A regulatory compromise in the making
The current proposal, known as “Set 2”, covers 2026 and 2027 and introduces increased volumes, a reduction in RINs generated from imports, and the removal of eRINs linked to renewable electricity. This framework reshapes value dynamics between biofuel segments and raises the likelihood of regulatory litigation. It also reopens the debate on SREs, a long-standing point of contention between the oil industry and the EPA.
Immediate impact on markets
Uncertainty around volumes and credit generation mechanisms increases RIN price volatility and raises hedging costs for refiners. Investment decisions for renewable diesel or advanced biofuel capacity remain on hold pending the final rule, as project bankability depends on the intersection of RFS volumes, RIN pricing, and 45Z production tax credits.
Pressure on supply chains and tax alignment
Changes in RIN credit generation rules for imports, combined with a 2025 tightening of tax credits for foreign feedstocks, are already reshaping import flows of biodiesel and renewable diesel. Market participants are reassessing the viability of logistics chains, particularly for used cooking oil (UCO), animal fats and soybean oil.
A political lever to reduce sectoral tensions
The delay appears to be a deliberate strategy by the White House to reach a broad agreement between refining and agricultural interests.

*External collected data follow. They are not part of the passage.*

{"compound": "Ti₆ThN₂", "space_group": "P4̄2₁m", "method": "ML-r2SCAN", "formation enthalpy [eV per atom]": -0.87}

Surrogate-model predictions for materials that may not exist (not first-principles results):

We ran ML-DFT-r2SCAN on tetragonal Ca<sub>2</sub>Ag<sub>3</sub>GaGe<sub>4</sub> (#115) and found that its Poisson ratio is 0.353. When monoclinic Fe(OCN)<sub>2</sub> (#12) is calculated with ML-r2SCAN+rVV10, the Poisson ratio is 0.338. When orthorhombic Mn<sub>3</sub>Ir<sub>2</sub>In<sub>3</sub> (#47) is calculated with ML-DFT-r2SCAN, the Poisson ratio is 0.314. We ran ML-r2SCAN+rVV10 on monoclinic Ba<sub>2</sub>EuBr<sub>7</sub> (#14) and found that its Poisson ratio is 0.314. We ran ML-DFT-r2SCAN on monoclinic S<sub>2</sub>YZrAs<sub>4</sub> (#10) and found that its Poisson ratio is 0.263. We ran ML-r2SCAN+rVV10 on monoclinic FrMg<sub>2</sub>Br<sub>5</sub> (#11) and found that its Poisson ratio is 0.282. When monoclinic SrSc<sub>2</sub>HfP<sub>4</sub> (#10) is calculated with ML-DFT-r2SCAN, the Poisson ratio is 0.227. When Ac2Fe (P6/mmm) is calculated with ML-DFT-r2SCAN, the Poisson ratio is 0.295. We ran ML-DFT-r2SCAN on Nb2VCo (Ama2) and found that its Poisson ratio is 0.299. When triclinic Ti<sub>3</sub>V<sub>24</sub>Zn<sub>9</sub>Pt<sub>5</sub>Rh<sub>3</sub> (#1) is calculated with ML-DFT-r2SCAN, the Poisson ratio is 0.302. When hexagonal Zr<sub>6</sub>VTe<sub>2</sub> (#189) is calculated with ML-DFT-r2SCAN, the Poisson ratio is 0.307. We ran ML-r2SCAN+rVV10 on monoclinic Sb<sub>3</sub>Se<sub>2</sub>S<sub>2</sub> (#12) and found that its Poisson ratio is 0.364. We ran ML-DFT-r2SCAN on tetragonal Sc<sub>5</sub>MgIr<sub>4</sub> (#123) and found that its Poisson ratio is 0.283. We ran ML-DFT-r2SCAN on monoclinic Mo<sub>2</sub>In<sub>2</sub>N<sub>3</sub> (#12) and found that its Poisson ratio is 0.278. When hexagonal Hf<sub>4</sub>InSnC<sub>2</sub> (#187) is calculated with ML-DFT-r2SCAN, the Poisson ratio is 0.219. When Sc6Hf21C25 (R-3m) is calculated with ML-DFT-r2SCAN, the Poisson ratio is 0.196. We ran ML-DFT-r2SCAN on tetragonal VSi (#129) and found that its Poisson ratio is 0.251. When tetragonal CaMg<sub>4</sub>Al<sub>5</sub> (#123) is calculated with ML-DFT-r2SCAN, the Poisson ratio is 0.264. When La4NiAu3 (Pmm2) is calculated with ML-DFT-r2SCAN, the Poisson ratio is 0.401. When Mg4Ga2Cu (R-3m) is calculated with ML-DFT-r2SCAN, the Poisson ratio is 0.298. We ran ML-DFT-r2SCAN on Sc2SnS5 (Pbam) and found that its Poisson ratio is 0.282. We ran ML-r2SCAN+rVV10 on hexagonal Rh<sub>2</sub>AgSe<sub>2</sub> (#194) and found that its Poisson ratio is 0.378. When monoclinic Mn<sub>4</sub>CrTe<sub>8</sub> (#12) is calculated with ML-r2SCAN+rVV10, the Poisson ratio is 0.276. We ran ML-DFT-r2SCAN on monoclinic VMoFeSi<sub>2</sub> (#12) and found that its Poisson ratio is 0.251. We ran ML-DFT-r2SCAN on tetragonal Pt<sub>2</sub>GaRu (#123) and found that its Poisson ratio is 0.323. When cubic Tb<sub>3</sub>In<sub>3</sub>P<sub>4</sub> (#220) is calculated with ML-DFT-r2SCAN, the Poisson ratio is 0.300. When triclinic ZnCu<sub>3</sub>Ni<sub>3</sub>Pb<sub>3</sub>F<sub>26</sub> (#1) is calculated with ML-r2SCAN+U, the Poisson ratio is 0.285. We ran ML-r2SCAN+rVV10 on monoclinic C<sub>8</sub>H<sub>7</sub>KO<sub>2</sub>S (#14) and found that its Poisson ratio is 0.297. When Pt3RhIr2In3 (P-62m) is calculated with ML-DFT-r2SCAN, the Poisson ratio is 0.360. When orthorhombic MnRh<sub>3</sub>Zn<sub>2</sub> (#65) is calculated with ML-DFT-r2SCAN, the Poisson ratio is 0.306. When monoclinic C<sub>9</sub>H<sub>8</sub>ClCoN<sub>3</sub>O<sub>3</sub> (#9) is calculated with ML-r2SCAN+rVV10, the Poisson ratio is 0.324. We ran ML-DFT-r2SCAN on monoclinic BaCaCu<sub>2</sub>As<sub>2</sub>O (#9) and found that its Poisson ratio is 0.283.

# A fitted model's guesses for possibly hypothetical materials (not first-principles results)

| Compound | Symmetry | System | Functional | Remark | Result |
|---|---|---|---|---|---|
| KH2PO2 (potassium hypophosphite) | Pnma | - | ML-DFT (r2SCAN) | without LO-TO splitting | highest-frequency Γ mode without LO–TO splitting 2393 cm^-1 |
| RbZnLaF6 | Cmcm | - | ML-DFT (r2SCAN) | - | rigidity modulus 24 GPa |
| Hf2Te | Pnnm | (100) surface | ML-DFT (r2SCAN) | - | Ead of H using r²SCAN -1.2 eV |
| ordered CsSn0.5Ge0.5 | I-4c2 | - | ML-DFT (r2SCAN) | - | rigidity modulus 6 GPa |
| NdSc2Sn6SbTe12(11-1) | C2/m | - | ML-r2SCAN+rVV10 | - | E_surf 0.4 J/m² |
| glassy silicon yttrium hafnium oxynitride (Si0.47Y0.41Hf0.12O0.65N0.763) | - | - | ML-DFT (r2SCAN) | a learned potential made the glass | static relative permittivity 15 |
| amorphous Sn45In37Zr18 oxide | - | - | ML-r2SCAN+rVV10 | a learned potential made the glass | E-modulus 121 GPa |
| Au(001) on MgTiO3(0001) (ilmenite structure) | - | - | ML-r2SCAN+rVV10 with HSE06 band edges | - | Ec − EF at the interface 3.1 eV |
BeNbO3F in #11 was studied in ML-r2SCAN+U shifted to the HSE06 gap, where its real part of the complex refractive index at 589 nm equals 1.95. Within ML-r2SCAN+rVV10 shifted to the HSE06 gap, In2GaUCl6 in R3 is found to have a real part of the complex refractive index at 589 nm of 2.12. Within ML-r2SCAN shifted to the HSE06 gap, YInGa4N6 in #4 is found to have a real part of the complex refractive index at 589 nm of 2.46. C9H14Br4 in P-1 was studied in ML-r2SCAN+rVV10 shifted to the HSE06 gap, where its real part of the complex refractive index at 589 nm equals 1.79. C22H32CoNb2O10 in P1 was studied in ML-r2SCAN+rVV10 shifted to the HSE06 gap, where its real part of the complex refractive index at 589 nm equals 1.74. Ca6TeS5 in #12 was studied in ML-r2SCAN+rVV10 shifted to the HSE06 gap, where its real part of the complex refractive index at 589 nm equals 2.31. Within ML-r2SCAN shifted to the HSE06 gap, Na2Ca2Mg13Si5O27 in P1 is found to have a real part of the complex refractive index at 589 nm of 1.67. Within ML-r2SCAN+U shifted to the HSE06 gap, Fr7Zn4MoF18 in C2 is found to have a real part of the complex refractive index at 589 nm of 1.64. Within ML-r2SCAN+rVV10 shifted to the HSE06 gap, RbTl2LaS3 in #1 is found to have a real part of the complex refractive index at 589 nm of 2.70. Na6NiF8 in #148 was studied in ML-r2SCAN+U shifted to the HSE06 gap, where its real part of the complex refractive index at 589 nm equals 1.40. CsRbB2Br8 in #147 was studied in ML-r2SCAN+rVV10 shifted to the HSE06 gap, where its real part of the complex refractive index at 589 nm equals 1.77. K3Rb2Sb5P10O40 in Pnma was studied in ML-r2SCAN shifted to the HSE06 gap, where its real part of the complex refractive index at 589 nm equals 1.61. Within ML-r2SCAN shifted to the HSE06 gap, BaHf(VO4)2 in #164 is found to have a real part of the complex refractive index at 589 nm of 1.97. Within ML-r2SCAN shifted to the HSE06 gap, Ra4Nd2Cu2O9 in #156 is found to have a real part of the complex refractive index at 589 nm of 2.14. Within ML-r2SCAN shifted to the HSE06 gap, Ca2HfS4 in Cmmm is found to have a real part of the complex refractive index at 589 nm of 2.43. Within ML-r2SCAN shifted to the HSE06 gap, RbKCeF6 in P312 is found to have a real part of the complex refractive index at 589 nm of 1.44. Within ML-r2SCAN shifted to the HSE06 gap, HfTeO4 in #60 is found to have a real part of the complex refractive index at 589 nm of 2.19. Within ML-r2SCAN+rVV10 shifted to the HSE06 gap, CrBiH36Se40O2 in #4 is found to have a real part of the complex refractive index at 589 nm of 2.56. AlF4 in #65 was studied in ML-r2SCAN+rVV10 shifted to the HSE06 gap, where its real part of the complex refractive index at 589 nm equals 1.37. Within ML-r2SCAN+U shifted to the HSE06 gap, KNiFe(PO4)2 in #14 is found to have a real part of the complex refractive index at 589 nm of 1.77. Within ML-r2SCAN+U shifted to the HSE06 gap, CuCrF6 in #148 is found to have a real part of the complex refractive index at 589 nm of 2.40. NaLiCdTe2 in #156 was studied in ML-r2SCAN+rVV10 shifted to the HSE06 gap, where its real part of the complex refractive index at 589 nm equals 2.78. ordered Ba0.5Sr0.5O in #152 was studied in ML-r2SCAN shifted to the HSE06 gap, where its real part of the complex refractive index at 589 nm equals 1.87. TlHgScF6 in #149 was studied in ML-r2SCAN shifted to the HSE06 gap, where its real part of the complex refractive index at 589 nm equals 1.64.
crystal  theory  remark  work of separation [J/m²]
MgO (100) on CuAlS2 (101)  ML-r2SCAN+rVV10  this method failed a lab check  0.5
I-42m Cu2ZnGeS4(103) on Fd-3m C(100)  ML-r2SCAN+rVV10  this method failed a lab check  2.2
rhombohedral Al2O3 (01-12) on AlF3 (10-14)  ML-r2SCAN+rVV10  this method failed a lab check  1.9
Sn (101) on PbSe (100)  ML-r2SCAN+rVV10  this method failed a lab check  0.6
K2Se3 (110) on BiI3 (01-12)  ML-r2SCAN+rVV10  this method failed a lab check  0.3
TiCoSb (100) on NbB2 (10-11)  ML-r2SCAN+rVV10  this method failed a lab check  2.9
Te2O5 (10-1) on Lu2O3 (100)  ML-r2SCAN+rVV10  this method failed a lab check  2.0
BaSe3 (001) on SnO2 (110)  ML-r2SCAN+rVV10  this method failed a lab check  0.8
Pd13Te3 (111) on MnPd (001)  ML-r2SCAN+rVV10  this method failed a lab check  3.6
MgBr2 (0001) on SnO (001)  ML-r2SCAN+rVV10  this method failed a lab check  0.2
ZnSiO3 (110) on CuInS2 (110)  ML-r2SCAN+rVV10  this method failed a lab check  0.8
CaSe (100) on rhombohedral Al2O3 (0001)  ML-r2SCAN+rVV10  this method failed a lab check  1.2
Mo (110) on Ga2AsSb (001) (P-4m2) [zincblende (100)]  ML-r2SCAN+rVV10  this method failed a lab check  2.6
P63/mmc Re(0001) on I4/mmm Bi2O2Te(103)  ML-r2SCAN+rVV10  this method failed a lab check  2.2
TaS2 (0001) on orthorhombic Ti3AlN (010), coincidence cell 2  ML-r2SCAN+rVV10  this method failed a lab check  3.5
F-43m TiCoSb(110) on Cmcm Ta3N5(001)  ML-r2SCAN+rVV10  this method failed a lab check  2.3
SrWO4 (101) on BAs (111)B  ML-r2SCAN+rVV10  this method failed a lab check  0.8
BaBr2 (100) on Sr2NBr (10-11)  ML-r2SCAN+rVV10  this method failed a lab check  0.5
InGaAs2 (112) [zincblende (110)] on AlAs (110)  ML-r2SCAN+rVV10  this method failed a lab check  1.7
InGaP2 (100) [zincblende (110)] on Ag2BaS2 (0001)  ML-r2SCAN+rVV10  this method failed a lab check  0.8
Zr3O (0001) on Mo (100)  ML-r2SCAN+rVV10  this method failed a lab check  4.8
NaBr (100) on rhombohedral Al2O3 (11-23), coincidence cell 4  ML-r2SCAN+rVV10  this method failed a lab check  0.9
Zr5Ge3 (10-10) on BiO2 (100)  ML-r2SCAN+rVV10  this method failed a lab check  5.1
OsAl2 (001) on ScVO4 (110)  ML-r2SCAN+rVV10  this method failed a lab check  2.0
# Properties predicted by machine learning for materials that may not exist

ML-HSE06 with spin–orbit coupling gives the In0.125Al0.875As0.375P0.625–AlSb0.1875As0.8125 heterointerface, coherently strained to (001)-oriented GaP (remark: this method failed a lab check) a hole barrier from the first layer into the second of -0.68 eV.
Estimates from a network trained on simulations for real and hypothetical materials (not calculations):

[ML-DFT (r2SCAN)] monoclinic SnAlPt2 (P2_1/m, No. 11): plasma frequency = 6.08 eV
[ML-r2SCAN+rVV10] tetragonal In2TeSe4 (110) surface (I4/m, No. 87): surface energy = 0.37 J/m2
[ML-hybrid DFT (HSE06)] a-Si27.7Sr6.4Ti1.4O64.5 (remark: a learned potential made the glass): estimated gap with tail states = 4.82 eV
[ML-r2SCAN+rVV10] orthorhombic CdY2Se4 (010) surface (Imma, No. 74): ionization potential = 5.71 eV
[ML-DFT (r2SCAN)] Ba3Sr2La10Si10O35F10 (P21/c), (10-1) surface, from the bulk band edges: ionization potential = 6.16 eV
[an ML model of a learned potential] a-Si–La–Al–O–N (17.9 at.% Si, 15.1 at.% La, 6.7 at.% Al, 44 at.% O and 16.3 at.% N): density = 4.40 g/cm³
[ML-HSE06+SOC] Ga0.25In0.75P/Hg0.5Zn0.0625Mg0.4375Se heterojunction, pseudomorphic on GaAs(001) (remark: this method failed a lab check): electron barrier from the first layer into the second = -0.61 eV
[ML-r2SCAN+rVV10] orthorhombic ZnSr2AsP (001) surface (Pmmn, No. 59): surface energy = 0.64 J/m2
# Output of a DFT surrogate for known or invented materials (not simulated directly)

| Formula | Space group | Functional | Elastic modulus c13 [GPa] |
|---|---|---|---|
| GeBr2 | R-3m | ML-r2SCAN+U+rVV10 | 9 |
| C6H10AmI3O11P2 | C2/c | ML-r2SCAN+rVV10 | 14 |
| Cs2NaCoF6 | Immm | ML-r2SCAN+U | 27 |
| Al2Tm3Ge3 | Cmcm | ML-r²SCAN | 45 |
| YCoSi2Ni11P4 | P4mm | ML-r2SCAN+rVV10 | 146 |
| Y2HfVO6 | R3 | ML-r2SCAN+U | 102 |
| Sr3NiO4 | Cmmm | ML-r²SCAN | 64 |
| Fe4H2Rb2O4 | P21/m | ML-r2SCAN+rVV10 | 26 |
| CaY2Ag2O5 | P3m1 | ML-r²SCAN | 74 |
| La6RhAg5 | C2/m | ML-r²SCAN | 41 |
| BaPd4Cu8 | I4/mmm | ML-r²SCAN | 86 |
| Sr2Ag4Ge2Te7O | P31m | ML-r2SCAN+rVV10 | 25 |
| CsNaCS2 | Pnna | ML-r²SCAN | 13 |
| BaMgGaGeN | P21/m | ML-r2SCAN+rVV10 | 31 |
| Zr5Sc20Zn5Pd6S4 | P4mm | ML-r²SCAN | 64 |
| Sc6CSn | C2/c | ML-r²SCAN | 42 |
| Al9Si10Pd6Pt15Rh5 | P-62m | ML-r²SCAN | 155 |
| Ca6Au5Bi | Cmmm | ML-r²SCAN | 39 |
| Ba5InSe | P4/mmm | ML-r²SCAN | 12 |
| YHf3Al8 | R3m | ML-r²SCAN | 55 |
| Nb3Te4 | P63/m | ML-r²SCAN | 39 |
| Dy3LiGeSe7 | P63 | ML-r²SCAN | 42 |
| Na2B10H10 | P6422 | ML-r²SCAN | 10 |
| CaTiSiNi2O7 | P-1 | ML-r²SCAN | 85 |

Estimates from a network trained on simulations for materials that may not exist (not first-principles results)

ML-r2SCAN meta-GGA gives amorphous Al52Si45Mg3 oxide (remark: a learned potential made the glass) an estimated gap with tail states of 4.47 eV. ML-r2SCAN meta-GGA gives Ga$_{0.77}$Ta$_{0.18}$Al$_{0.05}$O$_x$ glass (remark: a learned potential made the glass) an estimated gap with tail states of 3.54 eV. ML-HSE06 hybrid DFT gives Al$_{0.55}$Si$_{0.38}$Y$_{0.07}$O$_{1.69}$ glass (remark: a learned potential made the glass) an estimated gap with tail states of 5.60 eV. ML-r2SCAN+D3 gives Te$_{0.5}$Ge$_{0.45}$Ga$_{0.05}$ glass (remark: a learned potential made the glass) an estimated gap without tail states of 1.00 eV. ML-r2SCAN meta-GGA gives amorphous Ta40Si40La15Ti5 oxynitride with 35% N (remark: a learned potential made the glass) an estimated gap with tail states of 2.50 eV. ML-r2SCAN+D3 gives Te$_{0.83}$S$_{0.08}$Sb$_{0.07}$Si$_{0.02}$ glass (remark: a learned potential made the glass) an estimated gap without tail states of 0.89 eV. ML-r2SCAN meta-GGA predicts that Si$_{0.53}$Sc$_{0.39}$Y$_{0.06}$Al$_{0.02}$O$_{1.77}$ glass (remark: a learned potential made the glass) has an estimated gap with tail states of 4.35 eV. ML-r2SCAN meta-GGA gives tellurium oxynitride glass (TeO$_{1.381}$N$_{0.413}$) (remark: a learned potential made the glass) an estimated gap with tail states of 1.91 eV. ML-HSE06 hybrid DFT gives Si$_{0.91}$Y$_{0.05}$Ta$_{0.04}$O$_x$ glass (remark: a learned potential made the glass) an estimated gap with tail states of 5.99 eV. ML-HSE06 hybrid DFT predicts that S$_{0.58}$As$_{0.21}$Se$_{0.12}$Mg$_{0.09}$ glass (remark: a learned potential made the glass) has an estimated gap without tail states of 2.65 eV. ML-HSE06 hybrid DFT predicts that silicon strontium oxynitride glass (Si$_{0.79}$Sr$_{0.21}$O$_{1.258}$N$_{0.355}$) (remark: a learned potential made the glass) has an estimated gap with tail states of 4.47 eV. ML-r2SCAN+D3 predicts that S$_{0.56}$Ge$_{0.28}$Si$_{0.16}$ glass (remark: a learned potential made the glass) has an estimated gap without tail states of 2.11 eV.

Neural-network predictions for possibly hypothetical materials

amorphous Ge39Al38Si14Ga9 oxide | ML-r²SCAN (remark: a learned potential made the glass) | static relative permittivity ε_r 7.31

a-N-Al-H (34 at.% Al and 24 at.% H, balance N, 2.062 g/cc); ML-r²SCAN with HSE06's shift (remark: a learned potential made the glass; this method failed a lab check); refractive index at 633 nm: 1.849
Y8Ge3Se3Zn (No. 146); ML-r²SCAN+rVV10; interband ε2 (1.25 eV): 15.7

Several stakeholder meetings have been confirmed, aiming to avoid cross-litigation and regulatory instability that could impact fuel prices and investment momentum.
Indirect geopolitical impact and shifting alliances
Although the current measures are not tied to any sanctions regime, the discounting of foreign feedstocks acts as a quasi-protectionist barrier. This domestic bias may alter transatlantic flows and trigger trade tensions with key exporters of biofuel feedstocks.
Pending decisions on five key fronts
Regulatory signals to monitor include the legislative trajectory of E15, the compensation method for SRE-exempt gallons, the final calibration of the 45Z production credit, legal justifications for import-related rules, and the EPA’s official timeline for the final rule. Each adjustment on these elements could strongly influence investment decisions and contractual balances across the sector.